**TASK DIRECTIONS:**
Which lines in the records below contain the word "photoemission"? Copy each one out.

**DATA:**

= Beginning of Section =

Calculated properties

## Pd2CrO6 (space group P-1)
r²SCAN+rVV10 results
hole mass (at 9° from the normal to the bc plane): 1.4 m_e
hole mass (at 19° from [011]): 2.9 m_e
hole mass (at 14° from [01−1]): 10 m_e

## monoclinic CuAlTeSe (space group Cc)
r2SCAN meta-GGA results
band centre from the valence band top (filled shells, Te 5p): -3.19 eV
electrons per atom (filled shells, Se 4p): 4.7
band centre from the valence band top (filled shells, Se 4p): -3.99 eV

## rhombohedral ordered Mg0.75Hg0.25 (space group R32)
r2SCAN meta-GGA results
electrons per atom (filled shells, Hg 5d): 9.9
band centre from the Fermi level (filled shells, Hg 5d): -8.16 eV

## monoclinic CsLiCrO4 (cesium lithium chromate) (space group P21/c)
r2SCAN meta-GGA results
quadrupole coupling size (Li): 0.024 MHz
highest NQR line (Li): 0.012 MHz
field gradient Vzz (Cr): -0.41 ×10²¹ V/m²
field gradient's asymmetry (Cr): 0.85
quadrupole coupling size (Cr): 1.48 MHz
highest NQR line (Cr): 0.826 MHz

## rhombohedral Mg2Rh3Sn2 (space group R3m)
r2SCAN meta-GGA results
shear modulus: 58.7 GPa
Young's modulus: 153 GPa
Poisson ratio: 0.30
density: 8.12 g/cm³
hydrostatic bulk modulus: 129 GPa
universal anisotropy index: 0.08

## triclinic C7H9NO4S (space group P-1)
r²SCAN+rVV10 results
hole mass (at 10° from c): 2.2 m_e
hole mass (at 14° from the normal to the ac plane): 11 m_e
hole mass (at 6° from the normal to the bc plane): 17 m_e

## rhombohedral Zr3TaC2N2 (space group R-3m)
r2SCAN meta-GGA results
unscreened plasma energy of free electrons: 6.70 eV
least unscreened plasma energy over polarisations: 6.42 eV
lowest plasmon: 16.71 eV
plasmonic quality −ε1/ε2 at 633 nm: 2.4
sunlight absorbed by an opaque piece: 29 %
daylight through a 10 nm film: 73 %

## orthorhombic Zr2Si (dizirconium silicide) (space group Pnma)
r2SCAN meta-GGA results
nearest neighbours (Zr–Si): 2.72 Å

## orthorhombic LaAu2Zn4 (space group Cmmm)
r2SCAN meta-GGA results
colour CIELAB (L*): 83
colour CIELAB (a*): -2
colour CIELAB (b*): 0.00
colour CIELAB (C*): 2

## Y8As3PSe3 (space group R-3m)
r²SCAN+rVV10 results
shear modulus: 48.9 GPa
Young's modulus: 121 GPa
Poisson ratio: 0.24
density: 5.31 g/cm³
hydrostatic bulk modulus: 77.1 GPa
universal anisotropy index: 0.72

## Na3Sc2RhO6 (space group C2/m)
r2SCAN meta-GGA results
nearest neighbours (Rh–O): 2.11 Å
nearest neighbours (Sc–O): 2.12 Å
nearest neighbours (Na–O): 2.36 Å

## KLuS2 (space group P63/mmc)
r²SCAN+rVV10 results
nearest neighbours (Lu–S): 2.70 Å
nearest neighbours (K–S): 3.15 Å

## rhombohedral Sr3MgIr8 (space group R3m)
r2SCAN meta-GGA results
permittivity at 633 nm (ε1): -16
permittivity at 633 nm (ε2): 33

## cubic Fr2TlScF6 (space group Fm-3m)
r2SCAN meta-GGA results
electron density of states mass: 2.5 m_e
effective density of conduction states at 300 K: 1e+20 per cm³
distance to the next conduction band: 0.44 eV
hole mass: 1.4 m_e
hole density of states mass: 3.2 m_e
effective density of valence states at 300 K: 1.5e+20 per cm³

## orthorhombic LaMn2AmO6 (space group Pmc21)
r²SCAN+U results
hole mass (along c): 17 m_e
hole mass (along b): 32 m_e
hole mass (along a): 32 m_e

## rhombohedral Pd3Te2Se6 (space group R-3)
r2SCAN meta-GGA results
plasma frequency: 2.97 eV
rms Fermi velocity: 3.62 ×10⁵ m/s
resistivity times mean free path: 22.5 ×10⁻¹⁶ Ω m²
lowest plasma frequency: 2.67 eV
highest plasma frequency: 3.11 eV
resistivity times mean free path along best axis: 20.7 ×10⁻¹⁶ Ω m²

## tetragonal YGaSn (space group I41md)
r2SCAN meta-GGA results
colour CIELAB (L*): 77
colour CIELAB (a*): 5
colour CIELAB (b*): 6
colour CIELAB (C*): 8

## ZrVAl (space group Imma)
r2SCAN meta-GGA results
field gradient Vzz (Zr): -4.28 ×10²¹ V/m²
field gradient's asymmetry (Zr): 0.23
quadrupole coupling size (Zr): 18.2 MHz
highest NQR line (Zr): 5.40 MHz
field gradient Vzz (V): -1.56 ×10²¹ V/m²
field gradient's asymmetry (V): 0.30

## trigonal Tb2O2S (terbium oxysulfide) (space group P-3m1)
r2SCAN meta-GGA results
distance to the next valence band: 0.00 eV

## orthorhombic V2CrSi6 (space group C222)
r2SCAN meta-GGA results
magnetic moment: 0.21 μB/atom

## monoclinic Hf2Ta3Ge4 (space group P21/c)
r2SCAN meta-GGA results
states at the Fermi level per eV per atom of its element (Hf 5d): 0.43
states at the Fermi level per eV per atom of its element (Ta 5d): 0.50
states at the Fermi level per eV per atom of its element (Ge 4s): 0.008
states at the Fermi level per eV per atom of its element (Ge 4p): 0.090

## tetragonal La2Ir4CuSi3 (space group P-4m2)
r2SCAN meta-GGA results
electrons per atom (filled shells, La 5d): 2.2
band centre from the Fermi level (filled shells, La 5d): -3.17 eV
electrons per atom (filled shells, La 4f): 0.2
band centre from the Fermi level (filled shells, La 4f): -2.26 eV
electrons per atom (filled shells, Ir 5d): 8.1
band centre from the Fermi level (filled shells, Ir 5d): -3.22 eV

## tetragonal BaMg2AgSi (space group I4mm)
r2SCAN meta-GGA results
mean Bader basin volume (Ba): 28.1 Å³
mean Bader basin volume (Mg): 8.9 Å³
mean Bader basin volume (Ag): 39.3 Å³
mean Bader basin volume (Si): 41.1 Å³

## MnTi4Te8 (space group C2/m)
r²SCAN+rVV10 results
field gradient Vzz (Mn): -2.11 ×10²¹ V/m²
field gradient's asymmetry (Mn): 0.20
quadrupole coupling size (Mn): 16.8 MHz
highest NQR line (Mn): 5.00 MHz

DFT results

| formula | space group | system | theory | remark | result | experiment |
|---|---|---|---|---|---|---|
| CaPb₂SnTe₄ | P2/m | - | DD-r2SCANH | - | computed minimum direct band gap 0.925 eV | - |
| ZnS | R3m | +4.5% (0001) biaxial strain, out-of-plane dimension fixed | DD-r2SCANH | - | computed minimum direct band gap 3.345 eV | unstrained ZnS (sphalerite, F-43m): band gap = 3.6 eV |
| Ge₂N₂O | Cmc2₁ | - | BLYP | - | computed minimum direct band gap 2.337 eV | - |
| MgCd2Hg2Se5 | I-4m2 | -3.6% uniaxial strain along [110] | HSE06 | - | computed minimum direct band gap 0.849 eV; strain energy per atom 2.986 meV atom⁻¹; σ_uniaxial (tensile > 0) -0.876 GPa | - |
| rutile SnO₂ | P4₂/mnm | under uniaxial strain of +2.4% in the [100] direction, other dimensions fixed | r²SCAN | - | computed minimum direct band gap 1.542 eV | unstrained SnO2 (P42/mnm): band gap = 3.6 eV (bulk) |
| MgZn₃S₂Se₂ | Amm2 | - | WC | - | computed minimum direct band gap 1.599 eV | - |
| BaAlGaB₂O₇ | R3 | under uniaxial strain of +2.4% in the [11-20] direction, other dimensions fixed | HSE06 | - | computed minimum direct band gap 6.054 eV | - |
| HfO2 | Pca21 | -2% biaxial strain in the (100) plane | HSE06 | - | computed minimum direct band gap 6.294 eV | unstrained HfO2 (monoclinic, P21/c): smallest direct gap = 5.61 eV (powder, 300 K, diffuse reflectance) |
| Sc₂B₂O₄SeS | Cm | - | DD-PBE0+SOC | - | computed minimum direct band gap 3.525 eV | - |
| BeSe | P4₂/mnm | under uniaxial strain of +2% in the [001] direction | LDA | - | computed minimum direct band gap 3.009 eV | unstrained BeSe (zincblende, F-43m): smallest direct gap = 5.5 eV (direct gap at zone centre) |
| AlSiP | R3m | - | HSE06 | - | computed minimum direct band gap 2.645 eV | - |
| Sn3AsO4F3 | R3 | - | LDA | - | computed minimum direct band gap 3.509 eV | - |
| PdSiS₃ | C2/m | - | TASK | - | computed minimum direct band gap 1.816 eV | - |
| K₂CuIrH₆ | P-3m1 | under biaxial strain of -0.5% in the (0001) plane | TASK | - | computed minimum direct band gap 2.794 eV | - |
| HfTiO4 | P2/c | - | HSE06 | - | computed minimum direct band gap 4.504 eV | - |
| CaZnOS | P6₃mc | under uniaxial strain of -0.75% in the [11-20] direction | r2SCAN+D3(BJ) | - | computed minimum direct band gap 3.455 eV | unstrained CaZnOS (P63mc): band gap = 4.27 eV (powder, diffuse reflectance) |
| BaSrH₃Cl | C2/m | - | r²SCAN | - | computed minimum direct band gap 2.546 eV | - |
| GaAlPAs | R3m | - | HSE03 | - | computed minimum direct band gap 1.933 eV | - |
| Cs₄OCl₂ | I4/mmm | - | PBEsol | doubtful | computed minimum direct band gap 0.616 eV | - |
| Pb3SnSeTe3 | P4/mmm | - | HSEsol | doubtful: the gap is so narrow that the bands may be crossed or inverted | computed minimum direct band gap 0.024 eV | - |
| LiIn₃Sb₂Te₂ | P-4m2 | - | HSE06 | - | computed minimum direct band gap 0.894 eV | - |
| InAl₅N₄As₂ | R3 | under biaxial strain of +1.6% in the (0001) plane | PBEsol | - | computed minimum direct band gap 1.433 eV | - |
| rock-salt PbTe | - | under uniaxial strain of +3.6% in the [111] direction, other dimensions fixed | PBEsol | - | computed minimum direct band gap 0.680 eV | unstrained PbTe (rocksalt, Fm-3m): smallest direct gap = 0.32 eV (300 K, direct) |
| Ga₂AlN₃ | P3m1 | under uniaxial strain of +2% in the [0001] direction | DD-r2SCANH | - | computed minimum direct band gap 3.945 eV | Ga2AlN3 (alloy, P63mc): band gap = 4.09 eV (film, photoluminescence peak) |
| Mg₃ZnO₄ | P4/mmm | - | r²SCAN | - | computed minimum direct band gap 4.391 eV | - |
| CdZn₃Se₃Te | Cm | under uniaxial strain of +3% in the [001] direction | rev-vdW-DF2 | doubtful: the gap is so narrow that the bands may be crossed or inverted | computed minimum direct band gap 0.104 eV | - |
| In2O3 | Pbcn | -3% biaxial strain in the (010) plane | LDA | - | computed minimum direct band gap 1.082 eV | unstrained In2O3 (cubic bixbyite, Ia-3): band gap = 2.7 eV (single crystal, photoemission) |
| 2H-AuAlO2 | P63/mmc | - | HSE06 | - | computed minimum direct band gap 2.757 eV | - |
| CdCl2 | P42/mnm | - | HSE06 | - | computed minimum direct band gap 3.937 eV | CdCl2 (R-3m): band gap = 6.4 eV (single crystal, near-normal-incidence reflectance) |
| SnZnSe2 | R3m | at 4 GPa | r2SCAN0 | - | computed minimum direct band gap 1.633 eV | - |
| SrAl₂Te₄ | Cccm | - | HSE06 | - | computed minimum direct band gap 2.365 eV | - |
| ZrS₃ | P2₁/m | - | SOGGA11 | - | computed minimum direct band gap 1.246 eV | smallest direct gap = 2.57 eV (ZrSe3 type, single crystal, E perpendicular to b, optical absorption) |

Computed values

- InSbSe3, sheet: GGA-PBEsol work function 5.41 eV
- 2H-ScCuO2: GGA-PBEsol lattice constant a 3.203 Å, lattice constant c 11.28 Å; vs experiment: a = 3.216, c = 11.408 Å (50 K, diffraction)
- InAlS3 (R3c, rhombohedral): MACE-MPA-0 (machine-learned potential) formation energy -0.74 eV per atom
- Ti2NP (R-3m, rhombohedral): PET-OMAD-S (machine-learned potential) volume 11.9 Å³ per atom
- Mg3CdZn2O6 (P3m1, trigonal), nitrogen on the oxygen site (NO) (site 2 of 6), doped with 16.7% nitrogen: HSEsol calculated gap between filled and empty levels 0.000 eV
- Si3Ge3N8 (C2): GGA-PBEsol (remark: doubtful: it includes the strain energy of another functional's geometry) formation energy -0.59 eV per atom
- Ge3Si (R3m), neutral Ge-on-Si antisite, 28-atom cell, Ge-rich: GGA-PBEsol formation energy 0.00 eV
- MgCd5Te6 (P3m1), Zn substituting for Cd (site 4 of 5), 1 in 15: r²SCAN calculated widest gap near the Fermi level 1.408 eV, calculated gap between filled and empty levels 1.408 eV
- L12 Fe3Pt (Pm-3m, cubic): GGA-PBEsol density of states within about 0.4 eV of the Fermi level 1.109 states/eV per atom, spin polarisation near the Fermi level -40.74 %, largest spin moment on one atom 2.688 μB; vs experiment: ordered moment = 2.7 μB (ordered fcc, for Fe)
- Cu3NiZn4 (I4/mmm, tetragonal): PET-OMat-S (machine-learned potential) elastic Debye temperature 308.1 K
- Al4Sb3As (P-43m, cubic), silicon on the antimony site (SiSb), 1 out of 12: GGA-PBEsol lattice constant a 6.015 Å, mean distance from the doped site to its 4 nearest neighbours 2.441 Å, change in volume per atom -1.571 %
- SnSi2Ge3 (P3m1, trigonal), (11-20) surface plane, slab thickness 4.1 Å, H-passivated: GGA-PBEsol electron affinity 3.01 eV
- SnGe3 (P63mc, hexagonal), neutral fluorine interstitial (F(i)), calculated in a cell of 32 atoms: GGA-PBEsol density of states within about 0.4 eV of the Fermi level 0.130 states/eV per atom
- Al2PAs (Cm, monoclinic): GGA-PBE lattice constant a 6.877 Å, lattice constant b 11.92 Å, lattice constant c 6.876 Å, density 2.997 g/cm³, mean distance to the nearest neighbour 2.409 Å, β of the conventional cell 109.4 °
- LiRhAl2 (Fm-3m, cubic), (1 1 0) surface plane, 6.4-Å-thick slab: GGA-PBEsol surface energy 1.53 J/m²
- Cd6Te5Se (P31m, trigonal), (10-10) surface plane, 13.9-Å-thick slab: GGA-PBE calculated band gap 1.21 eV
- Mo4S5Se3 (Pm, monoclinic): PBE+D3(BJ) lattice constant a 5.531 Å, lattice constant b 3.195 Å, lattice constant c 12.33 Å, density 5.951 g/cm³, mean distance to the nearest neighbour 2.431 Å, β of the conventional cell 90.01 °
- InGaAl2P4 (Cm, monoclinic), (0 1 0) surface plane, 5.9-Å-thick slab: LAK (remark: doubtful: it includes the strain energy of another functional's geometry) surface energy 0.98 J/m²
- 2H-TaS2 (P63/mmc), neutral N interstitial, 24-atom cell, S-rich: GGA-PBEsol (remark: doubtful: it includes the strain energy of another functional's geometry) formation energy 0.95 eV
- MnFeNi (P3m1, trigonal): GGA-PBEsol formation energy 0.02 eV per atom
- SnPtSe4 (C2/m, monoclinic): PBE+D3(BJ) volume 22.9 Å³ per atom
- wurtzite CdTe (P63mc), (11-20) surface, 13.8 Å film: GGA-PBEsol ionization energy 5.32 eV; vs experiment: CdTe (F-43m): ionisation energy = 5.9 eV (photoemission threshold)
- Hf2ZrS3Se3 (Cm), sheet, 3 layers: LDA ionization energy 5.87 eV
- SiGeN2O (P21, monoclinic), indium on the germanium site (InGe), 1 out of 6: GGA-PBE net spin moment of the cell 0.999 μB, largest spin moment on one atom 0.175 μB
- ScIn4AlN6 (Pm): r²SCAN energy of mixing from Sc5AlN6 and In5AlN6 in the P2/m structure 19.61 meV/atom
- MnSe, (001) film, about 8 Å thick, with Zn for the outermost Mn: GGA-PBE magnetic moment 0.76 μB per atom
- Al2O3, (0001) film, about 11 Å thick, with In for the outermost Al: HSE06@PBE calculated band gap 3.69 eV
- Hf4CN (Cmmm), (100) surface, 15.0 Å film: GGA-PBEsol density of states within about 0.2 eV of the Fermi level 0.590 states/eV per atom
- Mg2Cd3SeTe4 (Cm): GGA-PBE volume 33.7 Å³ per atom
- Sr2Ca2SiGe (Pmn21, orthorhombic), (1 0 0) surface plane, 7.4-Å-thick slab: PW91 (remark: doubtful: it includes the strain energy of another functional's geometry) surface energy 0.75 J/m²
- Sc2InAl2N5 (C2/m, monoclinic), (1 0 0) surface plane, 13.2-Å-thick slab: LDA (remark: doubtful: it includes the strain energy of another functional's geometry) surface energy 3.08 J/m²
- Ti3CoPt2GeSi2 (Amm2, orthorhombic): r²SCAN (remark: doubtful: it includes the strain energy of another functional's geometry) energy of mixing from Ti3Co3GeSi2 and Ti3Pt3GeSi2 in the P31m structure -0.149 meV/atom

According to r2SCAN+D3(BJ), a neutral S vacancy (V_S) (site 6 of 6) in TaMoS₃Se (space group #156) (supercell of 36 atoms) has an electronic density of states near the Fermi level (within about 0.4 eV) of 0.279 states/eV per atom.
At the BEEF-vdW level, La₈P₄S₃ (space group #12) shows a formation energy from the elements of -1.77 eV atom⁻¹.
According to hybrid DFT (HSE06), Cu2Sb-type MnAlGe (space group #129) has an electronic density of states near the Fermi level (within about 0.4 eV) of 0.319 states/eV per atom, a spin polarisation of the electronic states near the Fermi level of -33.46 % and a largest local magnetic moment (spin contribution) of 3.352 Bohr magnetons. In experiments on it, the ordered moment is 1.4 μB (powder, for Mn, neutron diffraction).
At the r2SCAN+rVV10 level, Sn substituting for Co in CoCl3 (space group C2/m) (1 in 8) (remark: doubtful: the cells may be in different spin or electronic states, so their differences needn't come from the stated change) shows a lattice parameter a of 6.006 Å, a unit-cell parameter b of 10.59 Å, a c-axis lattice parameter of 6.050 Å, an average distance from the dopant site to its 6 nearest neighbors of 2.445 Å and a relative change in mean atomic volume of 14.55 %.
A (0001) slab of Hg2Ti3C2 [R-3m] was studied in r2SCAN, where its work function equals 4.39 eV.
Within PBEsol, a (12-31) slab of V3Se4 [P6_3/m] is found to have a work function of 4.52 eV.
A (100) slab of Ag3Sc [I4/mmm] was studied in r2SCAN, where its work function equals 3.87 eV.
Within r2SCAN, a (2-1-11) slab of Ti2HfAgSe6 [P-31m] is found to have a work function of 4.99 eV.
Within r2SCAN, a (100) slab of Cr3Si-type SnMo3 is found to have a work function of 4.26 eV.
A (201) slab of Fe4LuP2 [P4_2/mnm] was studied in r2SCAN, where its work function equals 4.05 eV.
A (11-23) slab of Al3VZr2 [R-3m] was studied in r2SCAN, where its work function equals 4.05 eV.
Within r2SCAN, a (11-20) slab of CuPt7Y6 [R-3] is found to have a work function of 3.54 eV.
The (130) surface of Pt3Ag2Au4 [C2/m] was studied in r2SCAN+rVV10, where its work function equals 5.04 eV.
A (0001) slab of Au2Ir3Ta [P-3m1] was studied in r2SCAN, where its work function equals 4.95 eV.
The (210) surface of MgRh3Ge2 [Pnma] was studied in r2SCAN, where its work function equals 4.50 eV.
The (111) surface of MnAl [Pmma] was studied in r2SCAN, where its work function equals 4.44 eV.
The (11-20) surface of ZrOs2 [P63/mmc] was studied in r2SCAN, where its work function equals 4.49 eV.
Within PBEsol, a (10-11) slab of CuBaGe [P6_3/mmc] is found to have a work function of 2.98 eV.
Within r2SCAN, a (331) slab of L21 GaHfCo2 is found to have a work function of 3.83 eV.
Within r2SCAN+rVV10, a (100) slab of CuSbTe [C2/m] is found to have a work function of 4.03 eV.
A (102) slab of chalcopyrite-type CuPN2 was studied in r2SCAN+rVV10, where its work function equals 5.54 eV.
Within r2SCAN, a (110) slab of Ga2ZrGe [I-4m2] is found to have a work function of 4.05 eV.
Within PBEsol, the (10-17) surface of LuHfN2 [R-3m] is found to have a work function of 2.69 eV.
Within r2SCAN, a (0001) slab of Ga2Ta4C3 [P-3m1] is found to have a work function of 4.49 eV.
A (0001) slab of V17LuB36 [P6/mmm] was studied in r2SCAN, where its work function equals 3.39 eV.
Within r2SCAN, a (110) slab of Ru2FeTa [Fm-3m] is found to have a work function of 4.70 eV.
A (112) slab of Re4W2NbTa2 [I4/mmm] was studied in r2SCAN, where its work function equals 4.53 eV.
Within PBEsol, a (21-30) slab of PdBa [P6_3/mmc] is found to have a work function of 2.29 eV.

Calculations on Ga<sub>3</sub>InAl<sub>2</sub>Rb<sub>4</sub> (Cm, No. 8) with PET-OMat-S (machine-learned potential) yield a bulk modulus of 17 GPa.

With DFT (r2SCAN), we obtain for IrMn<sub>3</sub>Ti<sub>3</sub>Hf (Pmmm, No. 47) (remark: doubtful) a bulk modulus of 155 GPa.

Calculations on Ga<sub>4</sub>NiRh<sub>2</sub>La (R-3m, No. 166) with DFT (PBEsol) yield a bulk modulus of 120 GPa.

With vdW-DF-C09, we obtain for CdNa<sub>2</sub>Br<sub>4</sub> (Cmmm, No. 65) a bulk modulus of 17 GPa.

With rVV10, we obtain for Ga<sub>2</sub>ZnSiAs<sub>4</sub> (I-42m, No. 121) a bulk modulus of 62 GPa.

Calculations on MoW<sub>5</sub>Ta<sub>4</sub> (P4/mmm, No. 123) with EAM (force field) yield a bulk modulus of 251 GPa.

Calculations on Li2MgZrSeS3 (Pm) with PET-MAD-S 1.6 (machine-learned potential) yield a bulk modulus of 52 GPa.

Calculations on GaAlAg<sub>2</sub>STe<sub>3</sub> (P1, No. 1) with DFT (r2SCAN) yield a bulk modulus of 50 GPa.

Simulation summary

PBEsol predicts that calcium iridium oxide (CaIrO4) (space group P2_1/c) has a polycrystalline longitudinal elastic wave velocity vl of 5.526 km/s, a polycrystalline transverse sound velocity of 2.981 km/s and a θD from the mean sound velocity of 438.1 K.

HISS gives GeRu2SiZr (space group I4mm) a polycrystalline longitudinal elastic wave velocity vl of 6.318 km/s, a polycrystalline transverse sound velocity of 3.329 km/s and a θD from the mean sound velocity of 442.8 K.

PBEsol gives intermetallic MnIr2Ni6 (space group P-1) (remark: not the ground state) a polycrystalline longitudinal elastic wave velocity vl of 5.572 km/s, a polycrystalline transverse sound velocity of 2.971 km/s and a θD from the mean sound velocity of 439.0 K.

PBEsol gives gallium aluminum antimonide (GaAlSb2) (space group Pmn2_1) a polycrystalline longitudinal elastic wave velocity vl of 4.345 km/s, a polycrystalline transverse sound velocity of 2.462 km/s and a θD from the mean sound velocity of 265.8 K.

vdW-DF gives inverse perovskite Ba3OPb (space group Pm-3m) a polycrystalline longitudinal elastic wave velocity vl of 3.381 km/s, a polycrystalline transverse sound velocity of 2.025 km/s and a θD from the mean sound velocity of 203.6 K.

PBEsol predicts that Ta3Mo3C5N (space group P2) has a polycrystalline longitudinal elastic wave velocity vl of 7.268 km/s, a polycrystalline transverse sound velocity of 4.202 km/s and a θD from the mean sound velocity of 631.7 K.

PBEsol gives Ge2O12SiZn6 (space group P1) a polycrystalline longitudinal elastic wave velocity vl of 5.918 km/s, a polycrystalline transverse sound velocity of 2.559 km/s and a θD from the mean sound velocity of 366.0 K.

EAM (force field) predicts that gamma′-trinickel aluminide has a polycrystalline longitudinal elastic wave velocity vl of 4.976 km/s, a polycrystalline transverse sound velocity of 2.501 km/s and a θD from the mean sound velocity of 363.6 K. When it is measured, the Debye temperature is 360 K (X-ray diffraction).

r2SCAN gives BeCd3Te4 (space group P-43m) a polycrystalline longitudinal elastic wave velocity vl of 3.501 km/s, a polycrystalline transverse sound velocity of 1.794 km/s and a θD from the mean sound velocity of 189.1 K.

MACE-MPA-0 (machine-learned potential) gives MgZrRhZn (space group F-43m) a polycrystalline longitudinal elastic wave velocity vl of 4.894 km/s, a polycrystalline transverse sound velocity of 2.543 km/s and a θD from the mean sound velocity of 327.5 K.

MACE-MPA-0 (machine-learned potential) predicts that As3Sc4Se (space group Pm-3m) has a polycrystalline longitudinal elastic wave velocity vl of 5.787 km/s, a polycrystalline transverse sound velocity of 3.506 km/s and a θD from the mean sound velocity of 421.5 K.

r2SCAN predicts that Ca3Cl3P (space group Pm-3m) has a polycrystalline longitudinal elastic wave velocity vl of 6.001 km/s, a polycrystalline transverse sound velocity of 3.588 km/s and a θD from the mean sound velocity of 397.7 K.

PBEsol predicts that Ti2PdSiGe (space group Pmc21) has a polycrystalline longitudinal elastic wave velocity vl of 6.499 km/s, a polycrystalline transverse sound velocity of 3.710 km/s and a θD from the mean sound velocity of 498.4 K.

PBEsol predicts that Cr12SnSi3 (space group Fm-3) has a polycrystalline longitudinal elastic wave velocity vl of 7.759 km/s, a polycrystalline transverse sound velocity of 4.441 km/s and a θD from the mean sound velocity of 647.5 K.

rVV10 gives S3Sn2Te5W2 (space group P1) a polycrystalline longitudinal elastic wave velocity vl of 2.472 km/s, a polycrystalline transverse sound velocity of 1.237 km/s and a θD from the mean sound velocity of 136.2 K.

r2SCAN gives GaSiGe2C3N (space group Pm) a polycrystalline longitudinal elastic wave velocity vl of 8.746 km/s, a polycrystalline transverse sound velocity of 5.425 km/s and a θD from the mean sound velocity of 791.9 K.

= End of Section =

**TASK SOLUTION:**
| In2O3 | Pbcn | -3% biaxial strain in the (010) plane | LDA | - | computed minimum direct band gap 1.082 eV | unstrained In2O3 (cubic bixbyite, Ia-3): band gap = 2.7 eV (single crystal, photoemission) |
- wurtzite CdTe (P63mc), (11-20) surface, 13.8 Å film: GGA-PBEsol ionization energy 5.32 eV; vs experiment: CdTe (F-43m): ionisation energy = 5.9 eV (photoemission threshold)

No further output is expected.